◆ THE TASK
According to the text about Germany's updated hydrogen strategy, to what level has the previous goal of 5 gigawatts of electrolyzer capacity been raised?

At the same time, the NWS recalls that the creation of a hydrogen economy is “a task for the whole of society” whose success “requires contribution from all stakeholders.”
“Hydrogen technologies are not only an important instrument for climate change mitigation. They can enable the creation of new branches of industry with a large number of viable long-term jobs and extensive export opportunities. […] The NWS will thus also help German industry retain and further expand its strong position in hydrogen technologies.”
German government
Specific targets defined
The main 2030 targets outlined in the NWS focus on achieving an accelerated ramp-up of hydrogen and securing sufficient availability of hydrogen and its derivatives. Accordingly, the previous goal of 5 gigawatts of electrolyzer capacity has been raised to at least 10 gigawatts. Remaining demand will be covered by imports which will be the subject of a specially developed import strategy.
What’s more, effective hydrogen infrastructure is to be put place. According to the plans, a hydrogen starter network stretching across more than 1,800 kilometers (1,120 miles) will be got underway by 2027/2028 and supported by funding from Brussels. The network will be composed, in part, of repurposed natural gas pipes as well as newly constructed hydrogen lines. It will form a key part of the European Hydrogen Backbone which will involve hydrogen pipelines covering a total length of around 4,500 kilometers (2,800 miles).
In addition, various hydrogen applications are to be established in different industries – in the power and industrial sectors, in heavy-duty vehicles as well as in aviation and shipping. To allow this to happen, the intention is to create suitable framework conditions, specifically planning and approvals procedures, appropriate standards and certification systems. The stated aim is for Germany to become the leading supplier of hydrogen technologies by 2030.
“We have once again significantly upped the level of ambition.”
German economy minister Robert Habeck
“Hydrogen is the missing piece in the energy transition puzzle. It offers a huge opportunity to join up energy security, net-zero and competitiveness.”
German education and research minister Bettina Stark-Watzinger
“The global market for hydrogen must be fair and different than how the global fossil fuel industry once was.”
German development minister Svenja Schulze
The German government has now departed from its original approach of only financing green hydrogen through tax revenue, a move that has been particularly welcomed, unsurprisingly, by the gas lobby. Other colors of hydrogen are now also set to receive subsidies, albeit only to a limited degree and under certain conditions defined in the small print.
The update to the NWS states: “We also intend to fund the use of green and, insofar as it is needed in the ramp-up phase, low-carbon blue, turquoise and orange hydrogen on the deployment side to a limited extent while taking into account ambitious greenhouse gas limits, including emissions in the upstream chain and the ability to meet statutory net-zero targets.”
Bettina Stark-Watzinger, German education and research minister, called this a “pragmatic and technologically unbiased” decision that allows initial use of “all climate-friendly types of hydrogen.” This, she explains, will help Germany on its way to becoming a hydrogen nation.
Her colleague, German development minister Svenja Schulze, went one step further by saying: “Wherever wind and solar power is produced for hydrogen, momentum will be given to the energy transition at ground level and the local population will be supplied with electricity. And wherever seawater is desalinated for hydrogen, the nearest town will be supplied with drinking water. From a development perspective it’s clear: Hydrogen from renewables is not only the best choice for the environment, it is a cost-effective domestic energy source that also leads to better development in the Global South. We will therefore help our partner countries have a fair share of involvement in the new international market for hydrogen.”

◆ RECORDED INFORMATION
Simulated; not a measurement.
{"formula": "ZnBeSe2", "space_group": "P-4m2", "property": "Seebeck coefficient against doping and temperature", "of": {"carriers": "holes"}, "method": {"name": "Boltzmann equation at a constant relaxation time, on HSE06's bands with spin–orbit coupling, as our own script fitted them to its levels and r²SCAN's", "program": "The DFT code and BoltzTraP2 26.3.1", "known_error": "In our only tests with gaps over 1 eV in r²SCAN, on three oxides and TiCoSb, whose gaps reach 2.2 eV, it fell short of all 14 measured coefficients, typically by a third."}, "notes": ["BoltzTraP2 interpolated the bands from 246 k-points that symmetry leaves distinct, and misses further points near the edges by about 1 meV.", "Each mass is that of one parabolic band with as many holes and the same conductivity or Seebeck coefficient.", "The values without an axis are for grains of all orientations side by side.", "While one sign of carrier conducts, the coefficient depends on how the relaxation time changes with energy, and not on its length. The second set of values has scattering in proportion to the density of states, which in doped crystals missed measurements by more, nearly always falling short, and sometimes had the wrong sign.", "Doping only moves the Fermi level in the static crystal's bands, which is crude at 10²¹ per cm³. Phonon drag and polarons are left out, and whether the crystal can be so doped or so heated isn't calculated.", "The remaining notes are on the crystal's structure and ground state.", "The gap in r²SCAN is typically 20 to 30% too narrow, by our tests."], "structure": {"cell": {"a": 3.812, "c": 5.469}, "sites": [["Zn", "1a", 0, 0, 0], ["Be", "1c", 0.5, 0.5, 0.5], ["Se", "2g", 0, 0.5, 0.275]], "relaxed_in": "r²SCAN", "starting_structure": "a calculated one from the Open Quantum Materials Database"}, "values": {"net_doping_per_cm3": [1e+18, 1e+19, 1e+20, 1e+21], "seebeck_coefficient_microvolt_per_K": {"300 K": [408, 230, 119, 43], "600 K": [565, 372, 204, 85], "900 K": [650, 454, 268, 123]}, "seebeck_coefficient_with_scattering_by_density_of_states_microvolt_per_K": {"300 K": [307, 129, 46, 16], "600 K": [440, 248, 104, 35], "900 K": [525, 330, 159, 55]}, "seebeck_coefficient_by_axis_microvolt_per_K": {"a": {"300 K": [402, 224, 118, 42], "600 K": [562, 369, 203, 83], "900 K": [648, 452, 267, 123]}, "c": {"300 K": [426, 244, 120, 45], "600 K": [573, 378, 206, 88], "900 K": [654, 457, 270, 125]}}, "conductivity_over_relaxation_time_1e18_per_ohm_m_s": {"300 K": [0.052, 0.48, 3.9, 34], "600 K": [0.041, 0.41, 3.8, 34], "900 K": [0.038, 0.38, 3.7, 33]}, "conductivity_over_relaxation_time_by_axis_1e18_per_ohm_m_s": {"a": {"300 K": [0.057, 0.53, 4.1, 36], "600 K": [0.044, 0.44, 4.0, 35], "900 K": [0.04, 0.4, 3.9, 34]}, "c": {"300 K": [0.04, 0.39, 3.5, 30], "600 K": [0.036, 0.36, 3.4, 30], "900 K": [0.033, 0.33, 3.3, 30]}}, "fermi_level_below_the_valence_band_top_eV": {"300 K": [-0.05, 0.01, 0.11, 0.34], "600 K": [-0.18, -0.06, 0.08, 0.33], "900 K": [-0.35, -0.17, 0.03, 0.31]}, "conductivity_mass_in_electron_masses": {"300 K": [0.54, 0.59, 0.72, 0.83], "600 K": [0.68, 0.69, 0.73, 0.84], "900 K": [0.75, 0.75, 0.77, 0.86]}, "seebeck_mass_in_electron_masses": {"300 K": [0.52, 0.57, 0.96, 1.4], "600 K": [0.87, 0.9, 1.1, 1.5], "900 K": [1.1, 1.1, 1.2, 1.6]}, "highest_power_factor_over_relaxation_time_1e10_W_per_m_K2_s": {"300 K": 6.6, "600 K": 24, "900 K": 50}, "doping_at_that_power_factor_per_cm3": {"300 K": 3e+20, "600 K": 1e+21, "900 K": 1e+21}, "seebeck_coefficient_at_that_power_factor_microvolt_per_K": {"300 K": 82, "600 K": 85, "900 K": 123}, "with_a_coefficient_of_at_least_100_microvolt_per_K": {"highest_power_factor_over_relaxation_time_1e10_W_per_m_K2_s": {"300 K": 6.3, "600 K": 23}, "doping_at_that_power_factor_per_cm3": {"300 K": 2e+20, "600 K": 7e+20}, "seebeck_coefficient_at_that_power_factor_microvolt_per_K": {"300 K": 101, "600 K": 101}}, "gap_of_these_bands_eV": 3.36}, "ground_state": {"method": "r²SCAN", "program": "dft", "energy_above_hull_meV_per_atom": 27, "magnetic_order": "none"}, "notes_on_the_results": {"notes": ["The bands are r²SCAN's, corrected by a fit to HSE06's own levels at 63 k-points. Near the edges the fit misses a point that is left out of it by about 5 meV, on average.", "The bands have a gap of 3.36 eV, against a gap of 2.89 eV in r²SCAN with spin–orbit coupling.", "Within 0.3 eV of their top, the valence bands have maxima at Γ (one valley) and at Γ (one valley, 0.14 eV lower).", "The highest power factor is sought among the dopings of 10¹⁷ to 10²¹ per cm³ that give the coefficient the carriers' own sign, and leave the Fermi level within 0.5 eV of the gap. At 600 and 900 K it is still rising at one of those limits. At 300 and 600 K its coefficient is under 100 μV/K in size, so the carriers' own conduction of heat would leave a poor thermoelectric."]}, "run_times": {"this_property": ["r²SCAN+SOC single point with band energies, 6 runs (4 atoms, 108 k-points): from 9 s (bands at 15 k-points) to 43 s (bands at 70 k-points) on 4 vCPUs (Intel Xeon), summing to 2.1 min.", "r²SCAN+SOC single point with band energies (4 atoms, 108 k-points, bands at 122 k-points): 8 s on 16 vCPUs (Intel Xeon).", "Gaussian-process model of a hybrid's correction to the bands, 3 runs: 1 to 2 s each on 4 vCPUs (AMD EPYC), summing to 4 s.", "HSE06+SOC single point with band energies, 2 runs (4 atoms, 64 k-points, light settings): 25 s (bands at 28 k-points) and 27 s (bands at 20 k-points) on 16 vCPUs (Intel Xeon).", "BoltzTraP2, band interpolation and Boltzmann transport (4 atoms, 12 bands, 246 irreducible k-points): 19 s on 4 vCPUs (AMD EPYC).", "BoltzTraP2, band interpolation and search for valleys (4 atoms, 12 bands, 246 irreducible k-points): 18 s on 4 vCPUs (AMD EPYC).", "Together these used 27 vCPU-minutes."]}}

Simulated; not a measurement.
{"material": "amorphous Si₆₇Al₃₃ oxynitride with 38% N", "nominal_atomic_percent": {"Al": 12.98, "N": 23.05, "O": 37.61, "Si": 26.36}, "how_its_cells_were_made": "The learned potential PET-MAD-S 1.6 cooled 6 melts of about 100 atoms (starting temperature 3600 to 4400 K) at 80 to 96 K/ps, with its pressure corrected to DFT's, to 45% of their starting temperature, and then to 300 K in a few ps. VASP, in r²SCAN+rVV10 without spin, then relaxed each glass's atoms and volume at 0 K. Springs kept the hot anions from pairing. So fast a quench leaves more disorder than a real glass has, and the composition may really crystallise or unmix.", "cell": "Number 5 of 6. One cell's values scatter about the glass's.", "atoms_in_the_cell": {"Al": 13, "N": 23, "O": 37, "Si": 26}, "structure": {"method": "A learned potential's quench, last relaxed in r²SCAN+rVV10 by our DFT code.", "cubic_cell_side_angstrom": 10.438, "positions_angstrom": {"Al": [[6.67, 9.83, 3.11], [8.97, 3.31, 8.7], [4.95, 2.52, 10.4], [2.51, 0.67, 1.0], [9.89, 10.07, 2.24], [2.71, 0.96, 6.16], [9.46, 3.91, 0.91], [1.7, 2.87, 10.22], [8.21, 5.28, 3.54], [8.81, 3.82, 6.11], [10.26, 7.97, 10.19], [4.76, 7.82, 2.13], [4.33, 6.73, 6.54]], "N": [[7.53, 9.53, 8.38], [7.1, 0.05, 5.19], [3.06, 7.72, 5.59], [2.13, 3.67, 8.67], [6.54, 4.46, 3.5], [0.22, 7.69, 6.34], [5.41, 8.78, 4.15], [6.48, 1.41, 10.28], [9.02, 0.59, 0.95], [5.69, 8.05, 6.82], [3.17, 8.44, 2.84], [5.83, 2.91, 5.81], [1.83, 6.2, 1.84], [8.62, 7.4, 0.4], [1.19, 0.94, 10.09], [4.96, 3.49, 8.73], [10.3, 9.47, 9.0], [2.11, 9.97, 4.92], [2.13, 2.81, 6.02], [8.92, 5.35, 5.18], [10.0, 0.47, 3.93], [3.96, 7.46, 0.46], [8.78, 1.26, 8.68]], "O": [[9.17, 6.31, 7.57], [6.32, 8.57, 1.69], [4.42, 0.6, 5.86], [8.12, 3.01, 1.49], [6.79, 6.8, 8.96], [3.85, 10.1, 0.69], [1.32, 0.17, 2.22], [1.24, 5.37, 6.89], [5.22, 9.07, 9.21], [8.63, 2.27, 5.39], [0.95, 3.73, 1.25], [6.71, 5.56, 0.84], [0.51, 8.5, 1.35], [1.86, 0.48, 7.54], [5.18, 5.46, 5.7], [10.08, 2.81, 10.01], [3.78, 5.93, 7.99], [9.5, 10.33, 6.45], [8.4, 9.17, 2.71], [3.95, 3.77, 4.07], [9.69, 5.02, 2.37], [0.7, 6.81, 9.2], [4.58, 5.88, 2.22], [8.01, 7.97, 5.51], [2.24, 1.88, 3.65], [5.32, 3.42, 1.36], [6.3, 1.39, 7.59], [8.7, 4.8, 9.86], [7.72, 6.8, 2.97], [3.43, 4.83, 0.0], [2.53, 9.02, 9.17], [7.61, 3.72, 7.6], [3.23, 2.19, 0.47], [1.38, 4.37, 3.86], [10.13, 3.46, 7.33], [0.78, 7.87, 3.83], [6.71, 0.98, 2.51]], "Si": [[5.4, 4.21, 4.73], [9.09, 6.84, 5.98], [1.35, 3.77, 7.2], [7.54, 1.52, 1.25], [1.45, 8.24, 5.32], [2.46, 3.29, 4.44], [3.88, 8.88, 10.08], [3.66, 8.83, 4.42], [1.63, 7.82, 2.43], [6.53, 8.69, 5.52], [1.25, 0.57, 3.81], [6.34, 8.26, 8.36], [9.11, 10.07, 7.97], [0.39, 6.55, 7.65], [9.9, 1.07, 10.07], [7.71, 6.14, 10.13], [7.11, 0.69, 8.93], [0.92, 4.89, 2.42], [3.6, 4.57, 8.81], [8.85, 0.7, 5.18], [1.45, 10.17, 8.86], [6.05, 3.16, 7.5], [5.85, 4.75, 1.98], [3.35, 6.05, 1.01], [5.91, 1.19, 5.88], [7.85, 7.87, 1.83]]}}, "density": {"method": "The volume that VASP's r²SCAN+rVV10 gave after the learned potential's quench.", "known_error": "It was 4% from the measured density (root mean square) in 45 oxide glasses and dense films.", "g_per_cm3": 2.91}, "thermal_conductivity": {"method": "Calculated by the harmonic theory of Allen and Feldman, in r²SCAN+rVV10 without spin, by our plane-wave PAW DFT code. That relaxed the cell's atoms again at its volume, to 0.003 eV/Å, and found its force constants by perturbation theory, at 500 eV and Γ. They were interpolated to 4×4×4 wavevectors, with the long-ranged forces of the Born charges. A mode's diffusivity sums its couplings to the others by the heat flux, and we gave that sum's delta function a Gaussian's standard deviation of 1.6 meV, which is four spacings of the lower half of the modes. The modes have Bose–Einstein statistics, and the structure is frozen at every temperature. Anharmonicity, the long free paths of sound waves, any electrons' heat and a film's interfaces are left out.", "known_error": "It usually reads low, and it failed its check on films. For about 55 bulk oxide glasses at room temperature, it gave a median 0.8 of the measured value, and 0.65 to 1.1 for eight in ten. About a quarter of those were measured as diffusivities, which we multiplied by our own heat capacities. For 19 oxide and nitride films the median was 0.8 too, but that range was 0.5 to 1.6, and it predicted the changes between one laboratory's films no better than assuming none. In–Zn and In–Ga–Zn oxides read 0.45 to 0.75, and no oxide of Hf or Zr could be checked. Other temperatures are nearly unchecked, and the cold values can be much lower still, as Si₃N₄'s was at 100 K.", "cautions": ["Some of these results are doubtful; see the notes after them."], "at_300_k_w_per_m_k": 1.26, "along_x_y_and_z_at_300_k_w_per_m_k": [1.35, 1.15, 1.29], "by_temperature_w_per_m_k": {"100 K": 0.511, "150 K": 0.791, "200 K": 0.999, "250 K": 1.15, "300 K": 1.26, "400 K": 1.41, "500 K": 1.51, "600 K": 1.56}, "notes_on_the_results": {"cautions": ["In this cell, halving or doubling the Gaussian changes the value at 100 K by 10%."]}}, "dielectric_response": {"method": "Perturbation theory in r²SCAN+rVV10 by our DFT code, on a shifted 2×2×2 mesh, with the ions' part from the harmonic modes at Γ. One soft mode can dominate that part in a cell.", "known_error": "These weren't themselves checked against measurements. In 356 oxide cells both constants were a median 2% above those of a method in VASP, whose static constant erred by about 25% against measured oxides. That one was 1.6 to 1.8 times too high for five of nine films with much La or Zr, and only 0.4 to 0.6 of the four highest measured constants, those of Nb₂O₅, SrTa₂O₆, LaLuO₃ and a bismuth borate.", "electronic_dielectric_constant": 3.12, "static_dielectric_constant": 7.43, "mean_born_charges_e": {"Al": 2.85, "N": -2.19, "O": -1.9, "Si": 3.21}}, "run_times": ["r²SCAN+rVV10 relaxation, perturbation theory with a field and Allen–Feldman sums in our DFT code (99 atoms): 366 s on 16 vCPUs (AMD EPYC)."]}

◆ SOLUTION BELOW
At least 10 gigawatts.